The recognizer could also, in principle, be omitted if the solvers are 
specified to fail cleanly when given a return type they do not support. 
However, this proposal keeps solving and recognition of possible operator calls 
separate. Many operators that do not have the same type relation do share a 
recognizer in this implementation, meaning that the recognizer could be run 
only once and determine that several groups of operators are applicable at once.

### Operator Registry

There are dozens of operators in TVM and the fuzzer would have to be able to 
reason about all of them. The prototype addresses this by having a registry of 
recognizers, solvers, and samplers, referenced by operator. The registry would 
permit operators to share implementations (this is most useful for recognizers 
-- many operators are capable of returning a tensor of arbitrary shape, so the 
fuzzer can call one recognizer and know that _any_ of these operators is 
permitted) and it would also allow for there to be multiple possible choices of 
implementation (in case it is desirable to have solvers that only return 
specific kinds of solution or recognizers that will restrict the tensor shapes 
accepted), with the convention that all operators are expected to have a 
"default" implementation listed. The registries are defined in 
[`op_properties.py`](https://github.com/slyubomirsky/tvm/blob/fuzzer-poc/python/tvm/relay/testing/fuzzing/op_properties.py).
 These registries should allow for flexibility and easy reuse.

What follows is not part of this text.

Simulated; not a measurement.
{"formula": "LiTaO3", "space_group": "Pnma", "property": "point defect", "of": {"defect": "Ta on Li's site"}, "method": {"name": "HSE06 supercell at one k-point, with the atoms held where r²SCAN left them after a search in PBEsol, and corrected for its size", "program": "VASP 6.6.1, with our DFT code for the band gap and the permittivities, and pydefect 0.10.1 for the correction"}, "notes": ["Charges from +4 to +2 were calculated, in a supercell of 80 atoms whose images lie 9.9 Å apart. There, at one mean-value k-point, away from Γ, VASP relaxed twelve defect structures with PBEsol, and then, with r²SCAN, the best at each charge that the defect held. A relaxation stops, often at its first step in the second functional, once it is predicted to gain under 4 meV more in the first or 8 meV in the second, and that gain is counted. One that runs out of steps may have up to 50 meV left. The size correction (after Kumagai and Oba) uses a static permittivity of 19 to 76 by axis.", "Where Ta has a partly filled d or f shell, its levels are less sure, since its structures and spins come from semilocal functionals, and a hybrid too can misplace such a shell.", "Each charge's spin was chosen at a k-point that splits degenerate levels, and in PBEsol unless another came close there, so a higher one may be the true one. Only the nearest neighbours are listed, so longer bonds may be left out.", "In such a compound of Ta, HSE06's gap may be too wide as well as too narrow, and the levels' depths err with it.", "The remaining notes are on the crystal's structure and ground state.", "In a wide-gap oxide of Ti, V, Nb, Ta, Mo or W, the gap in r²SCAN is typically 0 to 15% below the measured edge of absorption, by our tests."], "caution": "Some of these results are doubtful; see the notes after them.", "structure": {"cell": {"a": 5.076, "b": 8.499, "c": 4.702}, "sites": [["Li", "4a", 0, 0, 0], ["Ta", "4c", 0.0564, 0.25, 0.4431], ["O", "4c", 0.3917, 0.25, 0.6924], ["O", "8d", 0.2022, 0.6023, 0.7068]], "relaxed_in": "r²SCAN", "starting_structure": "a calculated one from the Materials Project"}, "values": {"host_band_gap_eV": 4.24, "stable_charges": null, "transition_levels": [{"charges": "+4/+3", "above_valence_band_eV": 3.12, "below_conduction_band_eV": 1.12}, {"charges": "+3/+2", "above_valence_band_eV": 3.71, "below_conduction_band_eV": 0.53}, {"charges": "+2/+1", "above_valence_band_eV": null, "below_conduction_band_eV": null}, {"charges": "+1/0", "above_valence_band_eV": null, "below_conduction_band_eV": null}]}, "ground_state": {"method": "r²SCAN", "program": "our DFT code", "energy_above_hull_meV_per_atom": 111, "magnetic_order": "none"}, "notes_on_the_results": {"notes": ["VASP then ran HSE06 on three of the defect's structures and on the perfect cell, with the atoms held. Those are the states that were stable in r²SCAN or might become so, with any other spin that lay lowest in PBEsol but that neither of the two could hold, and the hybrid hasn't tested any other charge. The valence-band top is the perfect cell's highest level, moved by r²SCAN's step from its k-point to the true top, and the gap of 4.2 eV is HSE06's by our DFT code. These values leave out spin–orbit coupling, which hardly changes the ground state's gap.", "As the Fermi level rises through the gap, the defect's charge seems to go from +4 to +3, then +2, then +1, then 0. (+4/+3) lies 3.12 eV above the valence-band top and 1.12 eV below the conduction-band bottom. (+3/+2) lies 3.71 eV above the valence-band top and 0.53 eV below the conduction-band bottom. (+2/+1) isn't settled: at a charge of +1, its electron might trap itself in so polar a crystal, and no distortion that would trap it was calculated. (+1/0) isn't settled: at a charge of +1, its electron might trap itself in so polar a crystal, and no distortion that would trap it was calculated. It isn't known whether the defect can turn negative.", "Counting from the valence-band top, the study from r²SCAN's energies, in the same gap, has (+4/+3) at 3.14 eV; (+3/+2) at 3.64 eV; (+2/+1) not settled; (+1/0) not settled. Not all of that study's levels are settled.", "At a charge of +4, it has 7 O at 1.95 to 2.18 Å, where Li had 4 O at 1.93 to 2.00 Å, and lies 0.4 Å off the site, and one O atom has moved 0.7 Å towards the defect's site. At a charge of +3, with one unpaired electron and 62% of the atoms' spin on one Ta, it has 7 O at 2.00 to 2.23 Å, where Li had 5 O at 1.93 to 2.37 Å, and lies 0.4 Å off the site. At a charge of +2, it has 7 O at 2.01 to 2.27 Å, where Li had 4 O at 1.93 to 2.00 Å, and lies 0.4 Å off the site.", "The remaining notes are on the crystal's structure and ground state.", "The crystal lies 111 meV per atom above another structure of this formula, a measured one (COD 2101846) in space group R3c."], "on_the_method": {"known_error": "This sort of defect wasn't checked systematically, but donors' levels deeper than 0.1 eV were 0.3 eV from measured ones on average, and anion vacancies' 0.5 eV."}}, "run_times": {"this_property": ["Our DFT code, r²SCAN single point (20 atoms, 48 k-points): 11 s on 4 vCPUs (AMD EPYC).", "Our DFT code, HSE06 single point (20 atoms, 32 k-points): 26 s on 16 vCPUs (AMD EPYC).", "Our DFT code, r²SCAN single point with band energies (20 atoms, 108 k-points, bands at 4 k-points): 16 s on 4 vCPUs (Intel Xeon Platinum 8488C).", "Our DFT code, r²SCAN DFPT Γ-point phonons, permittivity and Born charges with their ground state (20 atoms, 48 k-points, 192-point k-mesh for the field's response in a reduced basis): 4.0 min on 16 vCPUs (AMD EPYC).", "pydefect, finite-size charge corrections, 18 runs: 2 to 3 s each on 4 vCPUs, summing to 43 s.", "Its runs, timed or not, include those on the perfect crystal, and the semilocal search for the defect's structures."]}}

The 
implementation of recognizers, solvers, and samplers would only need to change 
if the underlying relation changes.

### Expression, Type, and Module Generators

The rest of the prototype is structured in terms of separating out different 
kinds of generators: There are expression generators, type generators, and a 
module generator, the last of which is the front-end interface for generating 
programs. Included in the prototype are default implementations of the 
[expression 
generator](https://github.com/slyubomirsky/tvm/blob/fuzzer-poc/python/tvm/relay/testing/fuzzing/expr_generator.py)
 and the [type 
generator](https://github.com/slyubomirsky/tvm/blob/fuzzer-poc/python/tvm/relay/testing/fuzzing/type_generator.py),
 which are extended in the [general-purpose 
fuzzer](https://github.com/slyubomirsky/tvm/blob/fuzzer-poc/python/tvm/relay/testing/fuzzing/general_fuzzer.py)
 (which is meant to serve as an example for how to write other generators). 
These default implementations include some of the basic logic of the type 
system, allowing extensions to focus on generation policy. Each generator is 
essentially a visitor "in reverse": rather than recursing down an AST, as a 
visitor does, it instead generates new AST nodes, choosing between which node 
to insert based on a policy (discussed below).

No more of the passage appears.